SGMA Isn’t Just About Water
- Jules Martella
- Feb 20
- 2 min read
If you’ve only read the policies, SGMA may appear to be a groundwater regulation. A roadmap to sustainability. A technical solution to a technical problem.

But if you’ve spent any time in the field or in the rooms where decisions are made, you know this goes much deeper.
Why SGMA Is About More Than Water
SGMA is reshaping more than just water use. It’s shifting how people farm, how they trust institutions, and how they prepare for a future that feels increasingly unstable.

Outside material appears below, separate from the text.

+ H*", "reacting_bonds": {"where_the_path's_search_began": "with the molecule's Mo brought to an O atom bonded to two Ti, and its H to a Ti atom bonded to five O, across the bond between those", "bonds_to_form": ["Mo118–O71", "H139–Ti100"], "bonds_to_break": ["Mo118–H139"], "bonds_free_to_break_or_stay": ["O71–Ti100"]}, "outcome": "One saddle was found on the path.", "values": [{"quantity": "barrier, from the bound molecule to the highest saddle", "eV": {"r²SCAN+rVV10": 1.92, "HSE06-D3(BJ)": 2.02, "optB88-vdW": 1.89, "rev-vdW-DF2": 1.89}, "agreement": "The slab's 4 methods with dispersion span 0.13 eV, or 7% of r²SCAN+rVV10's value."}, {"quantity": "energy of the highest saddle, from the reactants apart", "eV": {"r²SCAN+rVV10": 0.6, "HSE06-D3(BJ)": 0.43, "optB88-vdW": 0.38, "rev-vdW-DF2": 0.69}, "agreement": "The slab's 4 methods with dispersion agree on the sign, and span 0.31 eV, or 52% of r²SCAN+rVV10's value."}, {"quantity": "reaction energy with all the products on the surface, from the reactants apart", "eV": {"r²SCAN+rVV10": 0.13, "HSE06-D3(BJ)": -0.03, "optB88-vdW": 0.02, "rev-vdW-DF2": 0.33}, "agreement": "The slab's 4 methods with dispersion lie on both sides of zero, and span 0.36 eV, or 277% of r²SCAN+rVV10's value."}], "states": [{"state": "the saddle", "is": "a saddle", "energy_eV": 0.6, "lengths_Å": {"Mo118–O71": 2.5, "H139–Ti100": 1.73, "Mo118–H139": 2.5, "O71–Ti100": 2.0}, "angles_deg": {"H139–Mo118–O71": 54, "Ti100–O71–Mo118": 100, "Mo118–H139–Ti100": 108, "O71–Ti100–H139": 75}, "imaginary_wavenumber_per_cm": 202, "bonded_neighbours_Å": {"O71": "Ti43 1.77, Ti100 2.00, Mo118 2.50", "Ti100": "H139 1.73, O115 1.83, O89 1.88, O11 1.95, O71 2.00, O50 2.30", "Mo118": "H140 1.66, 10 C at 2.23 to 2.41, O71 2.50", "H139": "Ti100 1.73"}, "bader_charges_e": {"O71": -1.16, "Ti100": 2.24, "Mo118": 1.46, "H139": -0.41, "sum over the atoms from the gas": 0.44}, "gap_eV": {"r²SCAN+rVV10": 0.77, "HSE06-D3(BJ)": 1.68}, "dipole_e_Å": 1.3}, {"state": "the path's end", "is": "a minimum", "energy_eV": 0.13, "lengths_Å": {"Mo118–O71": 2.19, "H139–Ti100": 1.72, "Mo118–H139": 3.28, "O71–Ti100": 2.06}, "bonded_neighbours_Å": {"O71": "Ti43 1.80, Ti100 2.06, Mo118 2.19", "Ti100": "H139 1.72, O115 1.83, O89 1.88, O11 1.98, O71 2.06, O50 2.29", "Mo118": "H140 1.66, O71 2.19, 10 C at 2.24 to 2.35", "H139": "Ti100 1.72"}, "bader_charges_e": {"O71": -1.18, "Ti100": 2.23, "Mo118": 1.5, "H139": -0.44, "sum over the atoms from the gas": 0.42}, "gap_eV": {"r²SCAN+rVV10": 1.0, "HSE06-D3(BJ)": 1.96}, "dipole_e_Å": 1.25}]}], "rates": {"about": "Rates are by transition-state theory, from each named method's energies on r²SCAN+rVV10's structures, with a value for each temperature. The spread is the range of the methods' logarithms. rev-vdW-DF2 and optB88-vdW are close kin, so their agreement shows little. Gases are ideal, with their translation, rigid rotation, symmetry number and spin. Calculated vibrations are r²SCAN+rVV10's harmonic ones, of the whole molecule and of the surface's light atoms that it engages. A small imaginary one counts as real, and any under 50 cm⁻¹ is raised to that. Estimated vibrations come from a rule of ours, which turns a gas's rigid motions into soft vibrations and is fitted to calculated ones, so their prefactors are only typical ones. On 919 calculated states, most of them outside that fit, it misses the free energy's thermal part by 12% on average (about 13-fold in a rate at 280 °C), and by far more with bulky ligands, so it's shifted to match a like calculated state where there is one. Every site is taken to cover 0.2 nm², to match the calculated one, to ignore its neighbours and to trap each molecule that strikes it while it's empty. Desorption follows from that by detailed balance. “At once” marks a constant over kT/h, about 10¹³ s⁻¹, where this theory fails and no spread is given. A reaction's rate is how fast an unreacted site is converted for good, if that were its only reaction. A product can fall back until its by-product leaves, or until a further step uses it up, which is assumed to take a second. Only the time that a site spends unreacted is counted, so a rate can exceed that step's. The rate includes the wait for a molecule, so it can't exceed the collisions, and methods that all reach that limit may still differ on the barrier. Tunnelling, other conformers and a weakly bound molecule's free gliding are left out, so the spread isn't the whole error. These are single steps on an ideal face, and not rates of growth.", "celsius": [150, 250, 350, 450], "gas_pressure_Pa": 10, "log10_collisions_with_a_site_per_second": [4.2, 4.2, 4.1, 4.1], "the_whole_molecule": {"vibrations": "calculated", "entropy_of_adsorption_J_per_mol_K_at_250_C_and_1_bar": -178, "desorption": {"log10_prefactor_per_second_at_250_C": 17.2, "arrhenius_activation_energy_eV_at_250_C": {"r²SCAN+rVV10": 1.21, "rev-vdW-DF2": 1.09, "optB88-vdW": 1.39, "HSE06-D3(BJ)": 1.47}, "log10_rate_constant_per_second": {"r²SCAN+rVV10": [2.9, 5.6, 7.5, 8.8], "rev-vdW-DF2": [4.3, 6.8, 8.5, 9.6], "optB88-vdW": [0.7, 3.9, 6.0, 7.5], "HSE06-D3(BJ)": [-0.3, 3.1, 5.4, 7.0], "spread": [4.6, 3.7, 3.1, 2.6]}}, "log10_share_of_sites_taken_if_it_did_not_react": {"r²SCAN+rVV10": [0.0, -1.5, -3.3, -4.7], "rev-vdW-DF2": [-0.3, -2.6, -4.3, -5.5], "optB88-vdW": [0.0, -0.2, -1.9, -3.4], "HSE06-D3(BJ)": [0.0, 0.0, -1.2, -2.9], "spread": [0.3, 2.6, 3.1, 2.6]}}, "reactions": [{"equation": "O–H* + MoCp₂H₂ → O–MoH(C₅H₅)₂* + H₂", "vibrations": "calculated", "over_its_transition_state_from_the_bound_molecule": {"log10_prefactor_per_second_at_250_C": 13.7, "arrhenius_activation_energy_eV_at_250_C": {"r²SCAN+rVV10": 1.37, "rev-vdW-DF2": 1.31, "optB88-vdW": 1.21, "HSE06-D3(BJ)": 1.44}, "log10_rate_constant_per_second": {"r²SCAN+rVV10": [-2.6, 0.5, 2.6, 4.2], "rev-vdW-DF2": [-1.8, 1.1, 3.2, 4.6], "optB88-vdW": [-0.6, 2.1, 4.0, 5.3], "HSE06-D3(BJ)": [-3.5, -0.2, 2.1, 3.7], "spread": [2.9, 2.3, 1.9, 1.6]}}, "log10_reverse_rate_constant_per_second": {"r²SCAN+rVV10": [4.5, 5.8, 6.7, 7.3], "rev-vdW-DF2": [4.4, 5.7, 6.6, 7.3], "optB88-vdW": [4.4, 5.8, 6.6, 7.3], "HSE06-D3(BJ)": [5.5, 6.6, 7.4, 7.9], "spread": [1.1, 0.9, 0.8, 0.6]}, "desorption_of_its_by_product": {"log10_prefactor_per_second_at_250_C": 12.3, "log10_rate_constant_per_second": {"r²SCAN+rVV10": [12.7, 12.7, 12.6, 12.5], "rev-vdW-DF2": [12.7, 12.6, 12.6, 12.5], "optB88-vdW": [12.5, 12.4, 12.4, 12.4], "HSE06-D3(BJ)": [12.4, 12.4, 12.4, 12.4], "spread": [0.3, 0.3, 0.2, 0.1]}}, "log10_chance_that_a_colliding_molecule_reacts_before_it_leaves": {"r²SCAN+rVV10": [-5.5, -5.1, -4.8, -4.6], "rev-vdW-DF2": [-6.1, -5.7, -5.3, -5.0], "optB88-vdW": [-1.4, -1.8, -2.0, -2.2], "HSE06-D3(BJ)": [-3.2, -3.3, -3.3, -3.3], "spread": [4.7, 3.9, 3.3, 2.8]}, "log10_rate_per_site_per_second_if_it_were_the_only_reaction": {"r²SCAN+rVV10": [-2.6, -1.0, -0.7, -0.5], "rev-vdW-DF2": [-2.2, -1.5, -1.1, -0.9], "optB88-vdW": [-0.6, 1.9, 2.1, 1.9], "HSE06-D3(BJ)": [-3.5, -0.2, 0.8, 0.8], "spread": [2.9, 3.4, 3.2, 2.8]}}, {"equation": "O–H* + MoCp₂H₂ → O–MoH₂(C₅H₅)* + CpH", "vibrations": "calculated and estimated", "over_its_transition_state_from_the_bound_molecule": {"log10_prefactor_per_second_at_250_C": 11.6, "log10_rate_constant_per_second": {"r²SCAN+rVV10": [-5.5, -2.2, 0.0, 1.6], "rev-vdW-DF2": [-4.7, -1.6, 0.5, 2.1], "optB88-vdW": [-4.0, -1.0, 1.0, 2.5], "HSE06-D3(BJ)": [-7.1, -3.5, -1.1, 0.7], "spread": [3.1, 2.5, 2.1, 1.8]}}, "log10_rate_per_site_per_second_if_it_were_the_only_reaction": {"r²SCAN+rVV10": [-5.7, -3.7, -3.4, -3.1], "rev-vdW-DF2": [-5.1, -4.2, -3.8, -3.5], "optB88-vdW": [-4.3, -1.3, -0.9, -1.0], "HSE06-D3(BJ)": [-7.8, -3.7, -2.4, -2.2], "spread": [3.5, 2.9, 2.9, 2.5]}}, {"equation": "MoCp₂H₂ → MoH(C₅H₅)₂* + H*", "note": "By r²SCAN+rVV10 at 150 °C its product mostly falls back, so its rate rests on the assumed further step, and would be higher if that is quicker.", "vibrations": "calculated and estimated", "over_its_transition_state_from_the_bound_molecule": {"log10_prefactor_per_second_at_250_C": 13.7, "log10_rate_constant_per_second": {"r²SCAN+rVV10": [-7.9, -3.8, -1.0, 1.1], "rev-vdW-DF2": [-7.5, -3.5, -0.7, 1.3], "optB88-vdW": [-7.5, -3.5, -0.7, 1.3], "HSE06-D3(BJ)": [-9.1, -4.7, -1.8, 0.4], "spread": [1.6, 1.2, 1.1, 0.9]}}, "log10_rate_per_site_per_second_if_it_were_the_only_reaction": {"r²SCAN+rVV10": [-14.9, -13.4, -13.2, -13.1], "rev-vdW-DF2": [-16.2, -15.3, -14.9, -14.5], "optB88-vdW": [-15.8, -12.8, -12.4, -12.4], "HSE06-D3(BJ)": [-16.1, -13.0, -12.0, -12.0], "spread": [1.3, 2.5, 2.9, 2.5]}}]}, "notes_on_the_results": {"doubts": ["This is one patch of 1.5 nm² of one glass, whose sites differ from each other and from other patches'. It has a hollow about 5 Å deep. In r²SCAN+rVV10 its three water molecules gain 1.35, 1.05 and 0.44 eV in turn, so the last is too weakly bound to stay even in moist air, and the second would probably desorb in a hot, dry reactor."]}, "run_times": ["placing of the adsorbate's starts, by geometry alone: 5 s on 4 vCPUs (Intel Xeon).", "relaxations with a learned potential, and not DFT, 2 runs (140 atoms): 2 to 25 s each on one shared H100.", "anneals by molecular dynamics, and relaxations with a learned potential, and not DFT, 5 runs (129 to 140 atoms): 42 to 59 s each on one shared H100.", "search for poses with the learned potential PET-MAD-S 1.6.0 and D3 (140 atoms): 1,505 s on 16 vCPUs (AMD EPYC).", "r²SCAN+rVV10 relaxation, with the learned potential PET-MAD choosing the steps, 18 runs (117 to 140 atoms): 49 to 711 s each on 16 vCPUs (AMD EPYC, Intel Xeon).", "r²SCAN+rVV10 single point, with a search for lower electronic states, 34 runs (117 to 140 atoms): 98 to 1,204 s each on 16 vCPUs (AMD EPYC, Intel Xeon).", "r²SCAN+rVV10 relaxation of a molecule in the DFT code, with the learned potential PET-MAD choosing the steps, 5 runs (2 to 23 atoms): 12 to 298 s each on 8 vCPUs (AMD EPYC, Intel Xeon).", "r²SCAN+rVV10 single point of a molecule in the DFT code, with a search for lower electronic states, 4 runs (2 to 23 atoms): 16 to 86 s each on 8 vCPUs (AMD EPYC, Intel Xeon).", "search for the step's paths with the learned potential PET-MAD and D3(BJ), 3 runs (140 atoms): 5,049 to 8,681 s each on 32 vCPUs (Intel Xeon).", "first guesses at the step's saddles with the learned potential PET-MAD and D3(BJ), 3 runs (140 atoms): 388 to 676 s each on 16 vCPUs (AMD EPYC, Intel Xeon).", "searches for saddles and their ends with a learned potential, and not DFT, 9 runs (140 atoms): 16 to 493 s each on one shared H100.", "turning groups about their bonds, with no energies, 3 runs: 2 s each on 4 vCPUs (AMD EPYC).", "checks of the proposed structures with the learned potential PET-MAD and D3(BJ), 3 runs (140 atoms): 529 to 859 s each on 8 vCPUs (AMD EPYC).", "r²SCAN+rVV10 search for saddles and their ends in the DFT code, with the learned potential PET-MAD choosing the steps, 5 runs (140 atoms): 984 to 18,627 s each on 32 vCPUs (AMD EPYC, Intel Xeon).", "rev-vdW-DF2 single point of a molecule in the DFT code, with a search for lower electronic states, 4 runs (2 to 23 atoms): 9 to 53 s each on 8 vCPUs (AMD EPYC, Intel Xeon).", "optB88-vdW single point of a molecule in the DFT code, with a search for lower electronic states, 4 runs (2 to 23 atoms): 9 to 56 s each on 8 vCPUs (AMD EPYC, Intel Xeon).", "HSE06-D3(BJ) single point of a molecule in the DFT code, with a search for lower electronic states (23 atoms): 8 s on one H200.", "HSE06-D3(BJ) single point of a molecule in the DFT code, with a search for lower electronic states, 3 runs (2 to 11 atoms): 9 to 67 s each on 8 vCPUs (AMD EPYC, Intel Xeon).", "rev-vdW-DF2 single point, with a search for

These are the costs that don’t show up in the reports:
Burnout among the same community members who always show up
Frustration from stakeholders who feel unheard
Skepticism from those who’ve watched past plans fall apart
Shifts in family land planning, leasing, and succession
Rising fear in small communities about what their future holds
The Hidden Layer: Grief
SGMA brings loss. And like any loss, it comes with grief.
Grief over land that might not stay in production
Grief over family decisions no one wanted to make
Grief over the silence that too often surrounds rural voices
Grief over the feeling of being left behind...again
This kind of emotional weight isn’t accounted for in the metrics, but it shapes how people respond, how they resist, and how they recover.
It’s Not Just a Checklist
SGMA isn’t just a mandate; it’s a reckoning. SGMA is about more than water, and that will outlast the meetings and shape rural California for decades to come.
If we treat this like a communications problem or an engineering puzzle, we miss the real assignment: rebuilding trust, restoring clarity, and supporting communities as they navigate real, lasting change.
We don’t need better messaging. We need real listening. We need actions that show people they matter. And we need to tell the truth about what’s happening and who it’s happening to.